Impact, Country, and Event Name

Similarly to PC, MPC can look into the same flow by first using the country attribute to create the process abstraction, then choosing the pair of country and event name attributes as node and the country attribute as another node to create an inter-fragment graph. However, beyond that, MPC can elaborate the activity flow between countries by using other event attributes. Figure 4 shows an example where we chose impact, country and event name to represent a node. From this figure, we can see that the process activity flow from Sweden to Poland through the “Accepted” activity is actually the control flow from “Medium_Sweden_Accepted” to “Medium_Poland_Accepted” (i.e. from “Accepted” to “Accepted” activities for medium impact cases only).

Fig. 5.
figure 5

Medium Impact and Activity Status

Further, MPC can look into the differences between A2 and C within each fragment through intra-fragment graphs, while this is not possible with PC. For example, we use the impact attribute to create a process abstraction, and the pair of impact and activity status attributes as the node. The result is shown in Fig. 5 for medium impact incidents.
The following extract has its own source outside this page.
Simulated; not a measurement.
{"formula": "Cs4AmO6", "space_group": "R-3c", "property": "band gap", "method": {"name": "HSE06, without phonons or spin–orbit coupling", "program": "our DFT code", "known_error": "We have no test on such magnets, and in our tests on four magnetic dioxides of actinides HSE06 missed the measured gap by 0.3 eV on average."}, "notes": ["The least direct gap is taken within one spin.", "With americium this gap may depend on the code: in our one test, of its diiodide, VASP's was 0.4 eV narrower than our DFT code's.", "Spin–orbit coupling, which is left out, splits a partly filled f shell, and may change this gap markedly.", "Coordinates of k are in the reciprocal axes of the conventional cell.", "The remaining notes are on the crystal's structure and ground state.", "Nearly all the compounds of Am from which the hull is built are copies of like elements' compounds, so a missing competing phase is likelier than usual.", "A partly filled 5f shell has several states in r²SCAN, and a calculation can end in one that is up to 0.1 eV per atom above the lowest, with another gap and another ranking of the magnetic orders. In our tests against measurement, r²SCAN bound trivalent americium too weakly, by about 0.8 eV for each Am atom, and tetravalent by 0.4. So it can make americium divalent where it really isn't.", "The ground state's moments on americium are the spins alone, without the orbital moments that spin–orbit coupling brings. In trivalent americium, the usual kind, the orbital moment cancels the spin, so americium may really have no moment.", "r²SCAN puts the filled 5f levels of americium too high and the empty ones too low, so the real gap may be much wider than r²SCAN's, as it was by 1.5 to 2 eV in our tests of three dioxides.", "r²SCAN can choose the wrong magnetic order, or give one to a crystal that really has none."], "caution": "The crystal's structure or ground state is in some doubt; see the notes after the results.", "values": {"band_gap_eV": 2.42, "gap_type": "indirect", "valence_top_at": "Γ", "conduction_bottom_at": "zone-boundary point k = (0, 0.5, 1)", "least_direct_gap_eV": 2.45, "least_direct_gap_at": "Γ", "band_gap_with_spin_orbit_eV": null}, "structure": {"cell": {"a": 11.207, "c": 14.593}, "sites": [["Cs", "6a", 0, 0, 0.25], ["Cs", "18e", 0.3547, 0, 0.25], ["Am", "6b", 0, 0, 0], ["O", "36f", 0.0106, 0.1478, 0.4223]], "relaxed_in": "r²SCAN", "starting_structure": "a guess, made by putting other elements into another crystal's structure, with its cell estimated from like compounds, by learned potentials and a fit to DFT's volumes"}, "ground_state": {"method": "r²SCAN", "program": "our DFT code", "energy_above_hull_meV_per_atom": 7, "band_gap_eV": 1.49, "band_gap_with_spin_orbit_eV": 0.9, "magnetic_order": "ferromagnetic", "kind_of_order_is_decided_in_this_method": false}, "notes_on_the_results": {"notes": ["Both edges belong to the majority spin.", "HSE06 with spin–orbit coupling isn't set up here for magnets. The change that the coupling makes in r²SCAN would leave a gap of 1.83 eV, but what it does to this partly filled shell there needn't hold in HSE06.", "The remaining notes are on the crystal's structure and ground state.", "The magnetic order is undecided, since the lowest states are too close to rank with confidence.", "The gap depends on the order: in r²SCAN and on the same k-points, another state, with opposed spins and no net moment, has a gap that is 0.07 eV wider."]}, "run_times": {"this_property": ["Our DFT code, HSE06 single point with band energies (22 atoms, 3×3×3 k-mesh, bands at 3 k-points, spin-polarised): 9.6 min on 16 vCPUs (Intel Xeon).", "Our DFT code, PBEsol+U single point, 2 runs (22 atoms, 9 k-points, spin-polarised): 28 to 34 s each on 4 vCPUs (Intel Xeon).", "Our DFT code, PBEsol+U search for the lowest filling of the orbitals (22 atoms, 9 k-points, spin-polarised, light settings): 18 s on 4 vCPUs (Intel Xeon).", "Our DFT code, HSE06 single point (22 atoms, 3×3×3 k-mesh, spin-polarised): 3.8 min on 16 vCPUs (AMD EPYC).", "Together these used 3.7 vCPU-hours."]}}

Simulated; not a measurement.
{"material": "amorphous In₉₅Al₅ oxide", "nominal_atomic_percent": {"Al": 2.0, "In": 38.0, "O": 60.0}, "how_its_cells_were_made": "The learned potential PET-MAD-S 1.6 cooled 6 melts of about 100 atoms (starting temperature 3100 to 3600 K) at 69 to 80 K/ps, with its pressure corrected to DFT's, to 45% of their starting temperature, and then to 300 K in a few ps. VASP, in r²SCAN+rVV10 without spin, then relaxed each glass's atoms and volume at 0 K. Springs kept the hot anions from pairing. So fast a quench leaves more disorder than a real glass has, and the composition may really crystallise or unmix.", "cells": 6, "density": {"method": "The volume that VASP's r²SCAN+rVV10 gave after the learned potential's quench.", "known_error": "It was 4% from the measured density (root mean square) in 45 oxide glasses and dense films.", "g_per_cm3": 6.73}, "thermal_conductivity": {"method": "Calculated by the harmonic theory of Allen and Feldman, in r²SCAN+rVV10 without spin, by our plane-wave PAW DFT code. That relaxed each cell's atoms again at its volume, to 0.003 eV/Å, and found its force constants by perturbation theory, at 500 eV and Γ. They were interpolated to 4×4×4 wavevectors, with the long-ranged forces of the Born charges. A mode's diffusivity sums its couplings to the others by the heat flux, and we gave that sum's delta function a Gaussian's standard deviation of 1 meV, which is four spacings of the lower half of the modes. The modes have Bose–Einstein statistics, and the structure is frozen at every temperature. Anharmonicity, the long free paths of sound waves, any electrons' heat and a film's interfaces are left out.", "known_error": "It usually reads low, and it failed its check on films. For about 55 bulk oxide glasses at room temperature, it gave a median 0.8 of the measured value, and 0.65 to 1.1 for eight in ten. About a quarter of those were measured as diffusivities, which we multiplied by our own heat capacities. For 19 oxide and nitride films the median was 0.8 too, but that range was 0.5 to 1.6, and it predicted the changes between one laboratory's films no better than assuming none. In–Zn and In–Ga–Zn oxides read 0.45 to 0.75, and no oxide of Hf or Zr could be checked. Other temperatures are nearly unchecked, and the cold values can be much lower still, as Si₃N₄'s was at 100 K.", "numerical_tests": "In tests on three to fourteen oxide cells each, other k-points, a higher cutoff or HSE06 moved the value at 300 K by under 2%. Twice the atoms moved Al₂O₃'s by 2%, and SiO₂'s by −1 ± 8%. VASP's force constants, with our own sum, agreed within 3% in two cells.", "cautions": ["Some of these results are doubtful; see the notes after them."], "at_300_k_w_per_m_k": 0.783, "its_standard_error_over_the_cells": 0.01, "by_cell_at_300_k_w_per_m_k": {"1": 0.754, "2": 0.809, "3": 0.792, "4": 0.79, "5": 0.821, "6": 0.735}, "thermal_diffusivity_at_300_k_mm2_per_s": 0.317, "by_temperature_w_per_m_k": {"100 K": 0.445, "150 K": 0.582, "200 K": 0.676, "250 K": 0.74, "300 K": 0.783, "400 K": 0.835, "500 K": 0.863, "600 K": 0.879}, "notes_on_the_results": {"cautions": ["In cell 1, some interpolated modes away from Γ are imaginary, and are left out."]}}, "minimum_thermal_conductivity": {"method": "Cahill and Pohl's formula, for comparison, with the speeds of sound from Voigt's averages of VASP's r²SCAN+rVV10 elastic constants. For those a learned potential proposed how the ions follow a strain.", "known_error": "For about 75 oxides and nitrides, the value at 300 K was a median 1.0 times the measured one, and 0.7 to 1.6 for eight in ten. Such cells' Young's moduli average about a fifth under the measured ones, so the speeds are probably a tenth low.", "longitudinal_and_transverse_speeds_km_per_s": [4.89, 2.47], "at_300_k_w_per_m_k": 0.88, "at_high_temperature_w_per_m_k": 0.98}, "thermodynamics": {"method": "Our harmonic sums over the same r²SCAN+rVV10 modes of our DFT code, at constant volume.", "known_error": "They weren't checked against measurements. They leave out anharmonicity, expansion, the glass transition and the configurational entropy.", "heat_capacity_j_per_g_k": {"100 K": 0.167, "150 K": 0.241, "200 K": 0.297, "250 K": 0.338, "300 K": 0.367, "400 K": 0.403, "500 K": 0.422, "600 K": 0.434}, "vibrational_entropy_at_300_k_j_per_k_and_mole_of_atoms": 22.3, "zero_point_energy_mev_per_atom": 61.1}, "vibrations": {"method": "Our sums over the same harmonic r²SCAN+rVV10 modes and Allen–Feldman diffusivities of our DFT code, with the cells pooled. A participation ratio is 1 where all atoms share a mode's energy equally.", "known_error": "They weren't checked against measurements. In four cells of various glasses, VASP's wavenumbers agreed within about 5 cm⁻¹ (root mean square). So small a cell describes the lowest band poorly, and overstates a localised mode's participation ratio.", "columns": ["per cent of the modes", "their mean diffusivity in mm²/s", "per cent of the conductivity at 300 K", "their mean participation ratio at Γ", "per cent of the infrared intensity at Γ, by the Born charges of every cell"], "by_wavenumber_per_cm": {"0 to 50": [2.0, 0.797, 6.4, 0.17, 0.3], "50 to 100": [10.0, 0.468, 18.5, 0.28, 1.4], "100 to 150": [12.3, 0.416, 19.8, 0.31, 2.6], "150 to 200": [9.8, 0.374, 13.8, 0.35, 4.7], "200 to 250": [8.3, 0.254, 7.7, 0.35, 5.8], "250 to 300": [6.5, 0.184, 4.1, 0.3, 8.6], "300 to 350": [6.7, 0.228, 5.0, 0.27, 12.2], "350 to 400": [7.1, 0.262, 5.7, 0.28, 16.0], "400 to 450": [6.9, 0.278, 5.5, 0.28, 14.8], "450 to 500": [7.1, 0.267, 5.0, 0.29, 11.3], "500 to 550": [6.8, 0.237, 3.9, 0.26, 7.9], "550 to 600": [6.3, 0.2, 2.8, 0.21, 4.9], "600 to 650": [4.8, 0.136, 1.3, 0.14, 3.6], "650 to 700": [3.0, 0.08, 0.4, 0.08, 2.4], "700 to 750": [1.3, 0.034, 0.1, 0.05, 1.2], "750 to 800": [0.5, 0.019, 0.0, 0.03, 1.0], "800 to 850": [0.4, 0.02, 0.0, 0.03, 0.8], "850 to 900": [0.1, 0.026, 0.0, 0.02, 0.2], "900 to 950": [0.1, 0.009, 0.0, 0.03, 0.2]}}, "dielectric_response": {"method": "Perturbation theory in r²SCAN+rVV10 by our DFT code, on a shifted 2×2×2 mesh, with the ions' part from the harmonic modes at Γ. One soft mode can dominate that part in a cell, so these are medians over every cell.", "known_error": "These weren't themselves checked against measurements. In 356 oxide cells both constants were a median 2% above those of a method in VASP, whose static constant erred by about 25% against measured oxides. That one was 1.6 to 1.8 times too high for five of nine films with much La or Zr, and only 0.4 to 0.6 of the four highest measured constants, those of Nb₂O₅, SrTa₂O₆, LaLuO₃ and a bismuth borate.", "electronic_dielectric_constant": 4.45, "static_dielectric_constant": 15.9, "mean_born_charges_e": {"Al": 2.84, "In": 3.25, "O": -2.15}}, "run_times": ["r²SCAN+rVV10 relaxation, perturbation theory with a field and Allen–Feldman sums in our DFT code, 6 runs (100 atoms): 604 to 687 s each on 16 vCPUs (AMD EPYC)."]}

Remarkably, we can see that for medium-impact incidents, most of activity statuses in A2 have approximately 60–70% chance of occurring more frequently than in C. There are no significant differences between the two organization lines in high-impact incidents.

Q3. What are the Time-Wise Differences as Compared to Case-Wise Differences?

So far, the evaluation only finds case-wise differences, i.e. differences synthesized from cases in A2 and C. Time-wise observations, however, are not available in PC.

Fig. 6.
figure 6

Event Name and Activity Status

For MPC, we use time-wise observations with a sliding window set to three days as most of events in a case occur within a day. We use the event ID to create a process abstraction, and the pair of event name and activity status as node. In this case, the node (edge) weight captures their relative occurrence frequency in each window. The result is shown in Fig. 6. We can see that there are two remarkable differences between A2 and C over time in the node “Accepted_Wait-User” and the edge “Accepted_In Progress” \(\rightarrow \) “Accepted_Wait-User”. The difference magnitude is approximately 56%, i.e. there is a 56% probability that “Accepted_Wait-User” in A2 has lower frequency than in C. In MPC, clicking on the edge “Accepted_In Progress” \(\rightarrow \) “Accepted_Wait-User” views detailed time series which shows that this difference mostly occurred between 21 Jan and 10 Mar 2012.

5 Conclusion

This paper contributes the notions of perspective graph and differential graph. A perspective graph is an abstraction of an event log in which nodes represent entities referenced by an event attribute or combination of attributes, and links refer to co-occurrence or directly-follows relations. Perspective graphs generalize directly-follows graphs and hand-off graphs, commonly supported by process mining tools. Differential perspective graphs allow us to compare two event logs (abstracted via perspective graphs) and to identify their statistically significant differences.

The example-based evaluation of differential perspective graphs on real-life logs shows that we can identify differences that are beyond the scope of the existing Process Comparator approach, and that the matrix-based representation of differential perspective graphs provides a more compact representation for displaying such differences, compared to node-link (graphical) representations used in process mining tools.

While the examples highlighted the possible advantages of the proposed approach, these need to be confirmed via a usability evaluation with end users, which is left as future work. Another future work avenue is to extend the approach in order to identify differences between variants that can be causally related to performance, e.g. structural or behavioral differences that can explain differences in cycle time between variants.